Logistic regression is specifically designed for binary response variables (0/1, success/failure, yes/no). It models the probability that Y = 1 using the logistic function, which ensures predictions stay within [0, 1].

2. What is the main problem with using ordinary least squares (OLS) regression for a binary response?

OLS cannot handle categorical predictors OLS predictions can fall outside the [0, 1] range and violates homogeneity of variance OLS is too computationally intensive for binary data OLS requires a larger sample size than logistic regression

OLS has two main problems with binary responses: (1) predicted values can fall outside the valid probability range of [0, 1], and (2) the variance is not constant—it equals π(1-π), which varies with the fitted values. This violates the homogeneity of variance assumption and makes hypothesis tests invalid.

3. The logit link function in logistic regression is defined as:

logit(π) = π / (1 - π) logit(π) = log[π / (1 - π)] logit(π) = 1 / (1 + exp(-π)) logit(π) = exp(π)

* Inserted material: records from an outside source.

{"formula": "PbZnSeTe", "sg": "P3m1", "case": "cell parameters taken from PbCdSeTe", "xc": "revTPSS", "computed band gap [eV]": 0.93}
{"formula": "SnTe2", "sg": "Fd-3m", "xc": "HSE06", "computed band gap [eV]": 0.00}
{"formula": "InBP2", "sg": "P3m1", "xc": "SOGGA11", "computed band gap [eV]": 0.00}
{"formula": "Ti₂CoPt₂CuAl₂", "sg": "P-4m2", "case": "applied [001]–[100] shear of +3%", "xc": "PBEsol+DMFT", "remark": "not the ground state", "computed band gap [eV]": 0.00}
{"formula": "2H-LiTaS₂", "case": "ε_[1-100] = -1%, uniaxial", "xc": "HSE06@PBE", "computed band gap [eV]": 1.09}
{"formula": "Mg5AgIn", "sg": "P4/mmm", "xc": "GAM", "computed band gap [eV]": 0.00}
{"formula": "LaInS2", "sg": "R-3m", "case": "+3% biaxial strain in the (0001) plane", "xc": "LDA", "computed band gap [eV]": 1.51}
{"formula": "KRuO₃", "sg": "Pm-3m", "xc": "rev-vdW-DF2", "computed band gap [eV]": 0.00}
{"formula": "Ni₅Ge", "sg": "C2/m", "case": "cell parameters taken from Pd₅Ge", "xc": "r2SCAN", "computed band gap [eV]": 0.00}
{"formula": "NaBi2NbSe6", "sg": "C2/m", "xc": "PBEsol", "remark": "doubtful: the gap is so narrow that the bands may be crossed or inverted", "computed band gap [eV]": 0.03}
{"formula": "Hf₄Co₂NiPt", "sg": "Pm", "case": "under 5 GPa pressure", "xc": "PBEsol", "computed band gap [eV]": 0.00}
{"formula": "InN", "sg": "P4₂/mnm", "case": "-1.5% biaxial strain in (001), no Poisson relaxation", "observed": "unstrained InN (wurtzite, P63mc): band gap = 0.7 eV (298 K, approximate)", "xc": "B3PW91", "computed band gap [eV]": 1.23}
{"formula": "Mg5Ni3O8", "sg": "R-3m", "case": "spins 120° order", "xc": "HSE06", "computed band gap [eV]": 4.92}
{"formula": "Hf₂SnSiO₈", "sg": "P2/m", "xc": "DD-RSH-CAM", "computed band gap [eV]": 5.30}
{"formula": "HgZn₃S₂Se₂", "sg": "R3m", "case": "+2% biaxial strain in (0001), no Poisson relaxation", "xc": "PBEsol", "remark": "doubtful: the gap is so narrow that the bands may be crossed or inverted", "computed band gap [eV]": 0.10}
{"formula": "AlB₆P₇", "sg": "R3", "xc": "TASK", "computed band gap [eV]": 1.61}
{"formula": "CrRuFe2P4", "sg": "Pm", "xc": "HSEsol", "computed band gap [eV]": 0.00}
{"formula": "In3Ga4AlAs8", "sg": "Pm", "xc": "GW (G0W0@r2SCAN)", "computed band gap [eV]": 0.75}
{"formula": "Sr3CaO4", "sg": "Pm-3m", "xc": "TM", "computed band gap [eV]": 3.18}
{"formula": "kesterite Cu₂ZnSnSe₄", "case": "applied [100]–[001] shear of +1.5%", "observed": "unstrained Cu2ZnSnSe4 (I-4): band gap = 1.05 eV (single crystal, electrolyte electroreflectance)", "xc": "HSEsol", "computed band gap [eV]": 0.68}
{"formula": "Ag2PbSnO4", "sg": "P-6m2", "xc": "PBEsol", "remark": "doubtful: the gap is so narrow that the bands may be crossed or inverted", "computed band gap [eV]": 0.05}
{"formula": "Ag₃TlGa₂Te₆", "sg": "I-4", "xc": "HSE06", "computed band gap [eV]": 0.71}
{"formula": "BaCrO₄", "sg": "I4₁/a", "case": "ε_[100] = -1.5%, uniaxial", "observed": "unstrained BaCrO4 (Pnma): band gap = 2.6 eV", "xc": "LAK", "computed band gap [eV]": 2.80}
{"formula": "PbBi₃O₇", "sg": "C222₁", "xc": "r2SCAN", "computed band gap [eV]": 0.00}
{"formula": "Pb₃MgSnSe₅", "sg": "R3m", "xc": "HSE06", "computed band gap [eV]": 0.49}
{"formula": "BaAgPbGa₂", "sg": "Imm2", "xc": "rMS-RPBEl", "computed band gap [eV]": 0.00}
{"formula": "CsZnCoH₆", "sg": "P312", "case": "under 3 GPa pressure", "xc": "HSE06", "computed band gap [eV]": 3.22}
{"formula": "Ga₄BAs₄Sb", "sg": "R3m", "case": "cell parameters taken from Ga₄BP₄Sb", "xc": "BLYP", "computed band gap [eV]": 0.00}
{"formula": "Ba₄Al₆O₁₂Te", "sg": "I-43m", "xc": "HSE06", "computed band gap [eV]": 3.74}
{"formula": "Hf2IrRhFe2Ga2", "sg": "P-4m2", "xc": "r2SCAN", "computed band gap [eV]": 0.00}
{"formula": "TlOBr", "sg": "Pmmn", "xc": "GW (G0W0@PBEsol)", "computed band gap [eV]": 1.21}
{"formula": "MoReS₄", "sg": "P2₁/m", "case": "under 8 GPa pressure", "xc": "r2SCAN+D3(BJ)", "computed band gap [eV]": 0.00}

The logit link function is logit(π) = log[π/(1-π)], the natural logarithm of the odds. This transforms probabilities from the (0, 1) range to (-∞, +∞), allowing us to use a linear model. The inverse transformation π = 1/(1 + exp(-logit)) maps back to probabilities.

4. In a logistic regression model, the coefficient β for a predictor represents:

The change in probability for a unit increase in the predictor The change in log odds for a unit increase in the predictor The odds ratio for the predictor The correlation between the predictor and response

In logistic regression, the model is linear on the log-odds (logit) scale: logit(π) = α + βx. Therefore, β represents the change in log odds of Y = 1 for a one-unit increase in x. To get the effect on odds, exponentiate: odds multiply by e^β.

5. If a logistic regression coefficient is β = 0.5, the odds ratio (multiplicative effect on odds) is:

0.5 1.5 exp(0.5) ≈ 1.65 log(0.5) ≈ -0.69

To convert a log odds coefficient to an odds ratio (the multiplicative effect on odds), exponentiate: e^0.5 ≈ 1.65. This means the odds of Y = 1 are multiplied by 1.65 (a 65% increase) for each unit increase in the predictor.

6. In R, how do you fit a logistic regression model for a binary response variable outcome with predictors age and sex?

lm(outcome ~ age + sex) glm(outcome ~ age + sex, family = binomial) loglm(outcome ~ age + sex) logit(outcome ~ age + sex)

Use glm() with family = binomial to fit logistic regression: glm(outcome ~ age + sex, family = binomial). The 'binomial' family uses the logit link by default. You can also specify family = binomial(link = "logit") explicitly.

7. Logistic regression models are typically fit using:

Ordinary least squares (OLS) Maximum likelihood estimation (MLE) Weighted least squares (WLS) Bayesian estimation with non-informative priors

Logistic regression uses maximum likelihood estimation (MLE), which finds parameter values that maximize the probability of observing the data. This is solved iteratively because there's no closed-form solution. MLE has better statistical properties than OLS for binary data.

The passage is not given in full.